By Jessie Rowan |email@example.com
Imagine walking hunched over throughout your entire home, making dinner on a single burning stove, only having a portable AC unit, bunk beds lining the back wall, minimal showers and your compost toilet that fertilizes your garden out back. Sounds romantic right? Well, for St. Augustine native, Tiffany Scott, this was her ideal world and was her reality for almost four years.
“It was some of the best times of my life,” Scott said.
Scott and her husband were renting a home in St. Augustine until the property went into foreclosure, forcing them to find a new place.
“We had been wanting to save for a home of our own,” Scott said. “I had been home with the kids, and we only lived off of one income. We had a little money saved up and decided to buy a school bus. It seems crazy, but there is something romantic to me about travel living.”
Scott’s father helped convert the bus into their ideal home on wheels.
Due to the high costs in maintenance and diesel, the family stationed their bus on some acreage in Belleview, Florida.
“We lived in the bus rent free on my friend’s land that backed up to a dairy farm,” she said. “You could hardly see anything but open land and cows. It was very rural.”
Scott said living on her friend’s land was a time where everyone grew very close.
“My friend had kids around the same age as mine,” Scott said. “We would all garden together. The children would pick blackberries in the field, jump on the trampoline and read. They were some of the best years of our lives. I think back to it and view it as a magical time. I miss it a lot, even though I am very happy with where our life is now.”
“We had to get creative with our living situation,” she said. “The bus was all metal, so it would get extremely hot in the summers and frigid in the winters.
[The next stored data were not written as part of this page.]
Computed values

With ωB97M-V//r²SCAN+rVV10, we obtain for adsorbed SiH2Cl2 on hydroxylated hexagonal-phase La2O3(0001) with a hydroxyl density of 10.0 OH nm⁻² (molecularly adsorbed at 0.83 per nm²) (remark: not checked against measurements; partly dissociated, with a bond stretched by over 18%; one of several forms of this termination; the surface is metastable, as it has a lower form; at best metastable, as a reacted form is lower in r2SCAN+rVV10; a bond of the surface opens) a ΔE_ads (negative means binding) of -2.00 eV.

Calculations on Hf2In (P63/mmc) with revTPSS (remark: doubtful: it includes the strain energy of another functional's geometry) yield an E_f of -0.16 eV/atom.
Calculations on BaAu3In (I4mm) with PET-MAD-S 1.6 (machine-learned potential) yield an E_f of -0.59 eV/atom.
With PBEsol, we obtain for Cu3Sn4 (C2/m) an E_f of -0.03 eV/atom.
With vdW-DF-C09, we obtain for Sc3Se2S2 (C2/m) (remark: doubtful: it includes the strain energy of another functional's geometry) an E_f of -2.08 eV/atom.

The 121Sb Mössbauer spectrum of Ba₆Sb₂NSe (P2₁/c) was studied in r2SCAN+rVV10, where its Sb Mössbauer isomer shift with respect to InSb equals 1.00 mm/s, its e²qQ for Sb equals 1.56 mm/s, its zz component of the Sb electric-field-gradient tensor in its principal axis system equals -3.55 ×10²¹ V/m² and its EFG asymmetry (Sb) equals 0.51.

The 121Sb Mössbauer spectrum of Mg₂VSbO₆ (R3) was studied in r²SCAN, where its Sb Mössbauer isomer shift with respect to InSb equals 7.64 mm/s, its e²qQ for Sb equals -0.12 mm/s, its zz component of the Sb electric-field-gradient tensor in its principal axis system equals 0.28 ×10²¹ V/m² and its EFG asymmetry (Sb) equals 0.08.

Within r2SCAN+rVV10, the 121Sb Mössbauer spectrum of La₄InSb₂ (I4̄2d) is found to have a Sb Mössbauer isomer shift with respect to InSb of 1.19 mm/s, an e²qQ for Sb of -3.12 mm/s, a zz component of the Sb electric-field-gradient tensor in its principal axis system of 7.12 ×10²¹ V/m² and an EFG asymmetry (Sb) of 0.37.

Within r²SCAN, the 121Sb Mössbauer spectrum of HfZrSb (Pnma) is found to have a Sb Mössbauer isomer shift with respect to InSb of 2.42 mm/s, an e²qQ for Sb of -3.12 mm/s, a zz component of the Sb electric-field-gradient tensor in its principal axis system of 7.11 ×10²¹ V/m² and an EFG asymmetry (Sb) of 0.12.

Within r2SCAN+rVV10, the 121Sb Mössbauer spectrum of Sr₄SnSbO (Cmcm) is found to have a Sb Mössbauer isomer shift with respect to InSb of 1.44 mm/s, an e²qQ for Sb of 0.70 mm/s, a zz component of the Sb electric-field-gradient tensor in its principal axis system of 1.60 ×10²¹ V/m² and an EFG asymmetry (Sb) of 1.

The 121Sb Mössbauer spectrum of Sc₃CSb (Pm3̄m) was studied in r²SCAN, where its Sb Mössbauer isomer shift with respect to InSb equals 2.17 mm/s and its e²qQ for Sb equals 0.00 mm/s.

Within r²SCAN, the 121Sb Mössbauer spectrum of MgCoSb (P4/nmm) is found to have a Sb Mössbauer isomer shift with respect to InSb of 1.89 mm/s, an e²qQ for Sb of 4.59 mm/s, a zz component of the Sb electric-field-gradient tensor in its principal axis system of -10.5 ×10²¹ V/m² and an EFG asymmetry (Sb) of 0.00.

The 121Sb Mössbauer spectrum of Sc4SiCSb (Cmcm) was studied in r²SCAN, where its Sb Mössbauer isomer shift with respect to InSb equals 1.78 mm/s, its e²qQ for Sb equals 3.19 mm/s, its zz component of the Sb electric-field-gradient tensor in its principal axis system equals -7.28 ×10²¹ V/m² and its EFG asymmetry (Sb) equals 0.17.

Within r2SCAN+rVV10, the 121Sb Mössbauer spectrum of CsK₂SbI₆ (R3) is found to have a Sb Mössbauer isomer shift with respect to InSb of -8.54 mm/s, an e²qQ for Sb of 0.18 mm/s, a zz component of the Sb electric-field-gradient tensor in its principal axis system of -0.40 ×10²¹ V/m² and an EFG asymmetry (Sb) of 0.00.

The 121Sb Mössbauer spectrum of AgCu₂SbS₄ (I4̄2m) was studied in r²SCAN, where its Sb Mössbauer isomer shift with respect to InSb equals -0.17 mm/s, its e²qQ for Sb equals 0.37 mm/s, its zz component of the Sb electric-field-gradient tensor in its principal axis system equals -0.83 ×10²¹ V/m² and its EFG asymmetry (Sb) equals 0.00.

The 121Sb Mössbauer spectrum of Ra₂CmSbO₆ (Fm3̄m) was studied in r²SCAN, where its Sb Mössbauer isomer shift with respect to InSb equals 7.86 mm/s, its e²qQ for Sb equals 0.00 mm/s, its zz component of the Sb electric-field-gradient tensor in its principal axis system equals 0.011 ×10²¹ V/m² and its EFG asymmetry (Sb) equals 0.01.

The 121Sb Mössbauer spectrum of FrPd₂Sb (Pmmn) was studied in r2SCAN+rVV10, where its Sb Mössbauer isomer shift with respect to InSb equals 1.72 mm/s, its e²qQ for Sb equals 2.02 mm/s, its zz component of the Sb electric-field-gradient tensor in its principal axis system equals -4.60 ×10²¹ V/m² and its EFG asymmetry (Sb) equals 0.91.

Task: estimate the DFT-PBEsol result for ordered In0.5Ga0.5As0.5Sb0.5 in R3m.
Answer: density 5.533 g/cm3, avg. NN distance rNN 2.609 Å, a 4.309 Å, c-axis lattice parameter 21.35 Å and mean bond length between the As site and its 4 nearest neighbours 2.594 Å

Q: What does DFT-PBEsol give for WRu3O8 in R-3?
A: The mean atomic volume is 9.6 Å³/atom.

Q: What does RPBE give for Al2PtCo in P4/mmm?
A: The average DOS within approximately ±0.2 eV of the Fermi level is 0.311 states/eV per atom, the average Fermi velocity is 6.491 10⁵ m/s, the spin polarisation of the electronic states near the Fermi level is 23.82 % and the maximum spin magnetic moment on a single atom is 0.775 μ_B.

Q: What does DFT-PBEsol give for ordered Ta1.5Nb0.5O5 in Pm?
A: The orientationally averaged effective hole mass (harmonic average) is 1.899 mₑ.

Experimentally, unstrained ZnIn2Se4 (defect chalcopyrite, I-4) has a band gap of 1.82 eV (photoelectric). According to PBE+D4, defect chalcopyrite ZnIn2Se4 (+2% (001) biaxial strain) has a theoretical Eg of 0.98 eV. According to PBE, intermetallic W2IrPt [Pmm2, No. 25] has a theoretical Eg of 0.00 eV. In experiments on Mg0.5Zn0.5O (alloy), the band gap is 4.5 eV (film, metastable solid solution). According to PBEsol, magnesium zinc oxide (MgZnO2) [Cm, No. 8] (+2% (010) biaxial strain) has a theoretical Eg of 1.58 eV. According to r²SCAN+D3(BJ), 1T-TiSSe [P3m1, No. 156] has a theoretical Eg of 0.00 eV. According to PBEsol, tantalum vanadium oxide (TaVO5) [Pm, No. 6] has a theoretical Eg of 0.79 eV. In experiments on GaTaO4 (P2/c), the band gap is 4.61 eV (powder, diffuse reflectance). According to LDA, GaTaO4 [P3121] has a theoretical Eg of 4.52 eV. At the PBEsol level, scandium indium gallium oxide (ScInGa2O6) [R3, No. 146] shows a theoretical Eg of 2.77 eV. At the r2SCAN level, CuAlAs2P2 [C2, No. 5] shows a theoretical Eg of 1.21 eV. Experimentally, HfO2 (phase not stated) has a band gap of 5.6 eV (approximate, gate dielectric). At the PBE level, rutile HfO2 [P42/mnm] shows a theoretical Eg of 3.93 eV. Experimentally, Sr3Ti2O7 (I4/mmm) has a band gap of 3.2 eV (layered perovskite). At the SCAN level, Ruddlesden–Popper Sr3Ti2O7 [I4/mmm] shows a theoretical Eg of 2.34 eV. According to r²SCANh, tantalum vanadium oxide (Ta3VO10) [Pm, No. 6] has a theoretical Eg of 2.63 eV. According to PBE, indium scandium aluminum nitride (InSc2AlN4) [P2/m, No. 10] has a theoretical Eg of 1.43 eV. At the PBEsol level, CuBiPCl [Pmn21, No. 31] shows a theoretical Eg of 0.46 eV. According to SCAN, tantalum vanadium selenide (Ta3VSe10) [Amm2, No. 38] (at 0.5 GPa) has a theoretical Eg of 0.38 eV. At the r2SCAN level, Ga2PSb [R3m, No. 160] (at 8 GPa) (remark: doubtful: the gap is so narrow that the bands may be crossed or inverted) shows a theoretical Eg of 0.07 eV. According to PBEsol, KO3Br [R3m, No. 160] (ε_[1-100] = +2.4%, uniaxial) has a theoretical Eg of 3.85 eV. According to PBEsol+U, Mg2VO4 [Fd-3m] (spins alternating (001) planes) has a theoretical Eg of 0.00 eV. When unstrained CuI (F-43m) is measured, the band gap is 2.95 eV (298 K). At the RPBE+U level, gamma-CuI (-1% (111) biaxial strain) shows a theoretical Eg of 1.77 eV. According to PBE, lead titanium oxide (PbTiO3) [I4/mcm, No. 140] (at 16 GPa) has a theoretical Eg of 1.43 eV. At the PBE0@PBE level, Sn3ZnO4 [Pmm2] (+3% biaxial strain in the (001) plane, other dimensions held) shows a theoretical Eg of 2.16 eV. According to LDA, tin zinc sulfide (SnZnS2) [R3m, No. 160] (-1.2% (0001) biaxial strain) has a theoretical Eg of 0.69 eV. According to WC, intermetallic EuBi3 [P4/mmm, No. 123] (-1.5% (001) biaxial strain) has a theoretical Eg of 0.00 eV. At the HSE06@PBE level, GaAlAsSb [P3m1, No. 156] (+0.8% (0001) biaxial strain) shows a theoretical Eg of 0.67 eV. At the HSE06 level, In2Ga2Se3Te [P3m1, No. 156] (-4.5% (0001) biaxial strain) (remark: doubtful: the step to a band edge, which was taken from another method's bands, may not hold here) shows a theoretical Eg of 0.45 eV.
| formula | symmetry | system | method | remark | result |
|---|---|---|---|---|---|
| orthorhombic Pd5PtGeSi2 | Amm2, No. 38 | cadmium on the palladium site (site 3 of 3), 1 out of 20 | DFT (PBEsol) | - | density of electronic states g(E) within roughly 0.4 eV on either side of the Fermi level 0.181 states/eV per atom |
| monoclinic Sn2CuAs3 | Cc, No. 9 | - | optPBE-vdW | doubtful: it includes the strain energy of another functional's geometry | enthalpy of formation -0.04 eV per atom |
| ThPt2B2C | I4/mmm | (100) surface, 5.7 Å film | hybrid DFT (HSE06) | - | density of electronic states g(E) within roughly 0.2 eV on either side of the Fermi level 0.393 states/eV per atom |
| rhombohedral Cd4NaP3 (11-20) surface | R-3m, No. 166 | d_slab = 4.3 Å | DFT (r2SCAN) | - | calculated minimum vertical band gap 1.068 eV |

Simulation summary

Within r2SCAN+rVV10, WMo2S5 in Cm is found to have a formation energy of -0.7 eV per atom.
MnFeCoSi in P42/mmc was studied in r2SCAN, where its magnetic moment equals 1.0 μB per atom. In experiments on MnFeCoSi (quaternary Heusler, Y-type (LiMgPdSn), F-43m), the saturation moment per atom is 0.925 μB.
Within PBE, Ta2Ni2BP in Pmc21 is found to have a density of 11.96 g/cm³, an energy above competing phases of 27 meV/atom, a cohesive energy of 6.60 eV/atom and a states at Fermi level of 0.59 per eV per atom.
Ca2(CN2)Te in P2/m was studied in r2SCAN, where its electronic permittivity by r2SCAN equals 4.47.
Within G0W0@r2SCAN (with r2SCAN's spin-orbit coupling added), K2SnF6 in P-3m1 is found to have a calculated least direct gap by G0W0 with spin-orbit coupling of 10.41 eV and a calculated excess of the least direct gap over the band gap by G0W0 with spin-orbit coupling of 0.00 eV.
Within HSE06, NaSbSe2 in Cc is found to have a calculated least direct gap of 1.46 eV. In the lab, NaSbSe2 (Fm-3m) shows a band gap of 1.3 eV (298 K, approximate).
Co2GaAl4 in Cmcm was studied in r2SCAN, where its density equals 5.19 g/cm³, its energy above competing phases equals 8 meV/atom, its cohesive energy equals 4.18 eV/atom and its states at Fermi level equals 0.12 per eV per atom.
MnRuBr5 in Cm was studied in r2SCAN, where its largest atomic moment equals 4.37 μB, its magnetisation equals 0.00 T and its lead of parallel spins over the best other order equals -4 meV per magnetic atom.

1. Sc3Ni2In4 (space group P-6): r2SCAN magnetic moment 0.00 μB/atom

crystal  symmetry  case  functional  remark  result  measured
tetragonal CaGaSiZn2  I-4m2  -  HSEsol  -  calculated band gap 0.00 eV  -
Zr2Si  I4/mcm  In substituting for Si, 1 in 8  DFT (PBEsol)  -  density of states within about 0.4 eV of the Fermi level 0.675 states/eV per atom  -
monoclinic GaInS2  C2/c  -  WC  -  elastic Debye temperature 189.9 K  -
SiGeC3  Cm  -  vdW-DF3-opt1  doubtful: it includes the strain energy of another functional's geometry  energy of mixing from Si2C3 and Ge2C3 in the Cm structure -2.530 meV/atom  -
tetragonal CdPb4S5  I4  (110)-oriented surface, 12.9 Å thick film  HISS  -  electron affinity 2.88 eV  -
hexagonal AlC2Nb4Zn  P-6m2  oxygen substitutional on carbon, 1 of 8 replaced  DFT (r2SCAN)  -  substitution energy -1.38 eV  -
MoSi2-type Ti2Pd  I4/mmm  Pt substituting for Pd, 5.56% Pt  TASK  -  density of states within about 0.4 eV of the Fermi level 0.606 states/eV per atom  -
hexagonal SrTe  P63/mmc  (10-10)-oriented surface, 15.9 Å thick film  HISS+SOC  -  calculated band gap 2.65 eV  bulk SrTe (Fm-3m): smallest direct gap 3.6 eV (optical spectroscopy)
hexagonal GaMgZn  P-6m2  lithium substitutional on zinc, 1 of 12 replaced  DFT (r2SCAN)  -  density of states within about 0.4 eV of the Fermi level 0.269 states/eV per atom  -
Cu4Ge2Mn3  -  (10-10) slab, ~12 Å thick, indexed on the ordered crystal's axes, outermost Cu replaced by Au  DFT (r2SCAN)  -  magnetic moment 1.23 μB/atom  -
tetragonal PtZn3  I4/mmm  (100)-oriented surface, 5.7 Å thick film  hybrid DFT (HSE06)  -  calculated band gap 0.00 eV  -
Mg15Si  P-6m2  neutral Mg vacancy (site 2 of 5), 48-atom cell, Si-rich  DFT (r2SCAN)  -  formation energy 0.89 eV  -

## tetragonal InGa2Al5N8 in P-42m, -1.5% biaxial strain in the (001) plane
LDA results
mean electron mass: 0.25 m_e

## Sr2CaZr2O7 in I4mm, on the lattice of Sr2CaTi2O7
r2SCAN results
mean electron mass: 0.49 m_e

## rhombohedral NaBiF4 in R-3m
rev-vdW-DF2 results
remark: doubtful
mean electron mass: 1.38 m_e

## monoclinic In2GaAlN4 in Pm
PBEsol results
mean electron mass: 0.10 m_e

## tetragonal Sr2TiPbO6 in P4/mmm
r2SCAN results
mean electron mass: 0.22 m_e

## monoclinic Cd4Zn2Se3Te3 in Cm
PBE results
mean electron mass: 0.06 m_e

## monoclinic In3GaN4 in C2/m, -1.6% biaxial strain in the (001) plane
PBE results
remark: doubtful
mean electron mass: 0.10 m_e

## orthorhombic Sn3GeO8 in Immm, +1% biaxial strain in the (100) plane
PBEsol results
mean electron mass: 0.18 m_e

## Ba3SrTa2O9 in P-3m1, +1% biaxial strain in the (11-20) plane
AM05 results
mean electron mass: 0.71 m_e

## trigonal Ge2Sc2Te5 in P-3m1, +2% uniaxial strain along [1-100]
optB86b-vdW results
remark: doubtful
mean electron mass: 0.48 m_e

## orthorhombic Al4HfTiO10 in Amm2
PBEsol results
remark: doubtful
mean electron mass: 3.94 m_e

## tetragonal GaBP2 in P-4m2
PBEsol results
remark: doubtful: the gap is so narrow that the bands may be inverted
mean electron mass: 0.25 m_e

## monoclinic Sb3V3N8 in Pm
PBE results
mean electron mass: 1.28 m_e

## cubic Cs2LiIrC6N6 in Fm-3m, +3.6% biaxial strain in the (001) plane
PBEsol results
mean electron mass: 0.59 m_e

## PbFCl-type SrFI
WC results
mean electron mass: 0.37 m_e

## wurtzite MgTe, -1% biaxial strain in the (0001) plane
PBE results
mean electron mass: 0.17 m_e

## rutile TiO2 in P42/mnm
GFN1-xTB (tight binding) results
mean electron mass: 1.15 m_e
experiment: TiO2 (anatase, I41/amd): electron mass 1 m_e (approximate)

## cubic NaTaO3 in Pm-3m, at 4 GPa
LDA+SOC results
mean electron mass: 0.38 m_e

## TlInClBr in P4mm, +2% uniaxial strain along [001]
LDA results
mean electron mass: 0.15 m_e

## rocksalt GaN, +0.8% uniaxial strain along [111]
PBE results
mean electron mass: 0.22 m_e
experiment: unstrained GaN (P63mc): electron mass 0.22 m_e (300 K, experimental literature value)

## hexagonal BN in P-6m2, +3% biaxial strain in the (0001) plane
r2SCAN results
mean electron mass: 0.80 m_e

## trigonal Hf4S7Se in P3m1, -2.25% biaxial strain in the (0001) plane, other dimensions held
LDA results
mean electron mass: 0.38 m_e

## monoclinic Y3AlN4 in Pm
r2SCAN results
mean electron mass: 0.36 m_e

## orthorhombic Mo2STe3 in Imm2, -1% biaxial strain in the (010) plane
optB88-vdW results
mean electron mass: 0.68 m_e

## tetragonal SnAl2HfO6 in P4/mmm
r²SCAN+rVV10 results
mean electron mass: 0.53 m_e

## tetragonal Pb2TiSnO6 in P4mm, -3.6% uniaxial strain along [001]
LDA results
mean electron mass: 0.47 m_e

## monoclinic SnPtS4 in P2/m, on the lattice of TiPtS4
r²SCAN+D3(BJ) results
mean electron mass: 0.62 m_e

## Cs2AgBiCl6 double perovskite, -3.6% biaxial strain in the (111) plane, other dimensions held
r2SCAN results
mean electron mass: 0.38 m_e

## GaAlN2 in P3m1, +1.6% biaxial strain in the (0001) plane
GLLB-SC results
mean electron mass: 0.25 m_e

## monoclinic CdMnSe2 in Pm
PBE+U results
mean electron mass: 0.13 m_e

## CsCl-type CsH in Pm-3m, +1.5% shear strain between [110] and [001]
PBE results
remark: doubtful
mean electron mass: 0.38 m_e

## monoclinic NaBiO2 in C2/c, -1.5% uniaxial strain along [001]
PBE results
mean electron mass: 0.42 m_e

We ended up spending a lot of time at the library with the kids.”
This wasn’t Scott’s first time living on wheels.
“Before my husband and I got married, we sold everything we owned and bought an Astro van that was on its last leg,” Scott said. “He and I took it on the road for almost three months trying to get to the National Rainbow Gathering in California.”
Turns out Scott and her husband didn’t make it to the hippie gathering, they were stopped in Arizona with police harassment and charged for sleeping in a public area.
“Turns out the charges were dropped,” Scott said. “This just goes to show how judgmental people are of others based on their appearance.”
During the three months on the road, Scott and her husband made their money through day labor jobs such as housekeeping, pulling weeds and other home improvement work.
Scott home-schooled her two daughters while living on their bus in rural Florida.
“My husband and I decided to home-school our two daughters when our eldest daughter, Nova, was very
young and had a great desire to learn about everything. So we started an at home preschool. We just wanted to start her education earlier, because she seemed ready for it even though age wise she probably was not,” she said.
Scott said for their younger daughter, home schooling was for a different reason. She had a difficult time staying still but would be able to learn as she moved around the bus.
“If she was in a public school system, she wouldn’t be able to learn like that, she would be confined to a chair,” Scott said.
This past year, Scott said her youngest daughter has enrolled in public school and is thriving.
“She is just a much more social-based person, compared to her sister who is more independent,” Scott said. “As much as we thought we were home-schoolers, you can never just keep yourself closed off to anything.”
Living rent free on their bus, Scott and her family were able to keep saving to buy their current home in St. Augustine while their daughters finish school. But they hope to travel and live again on a bus in the future.
“We have always been hippie types I guess,” she said.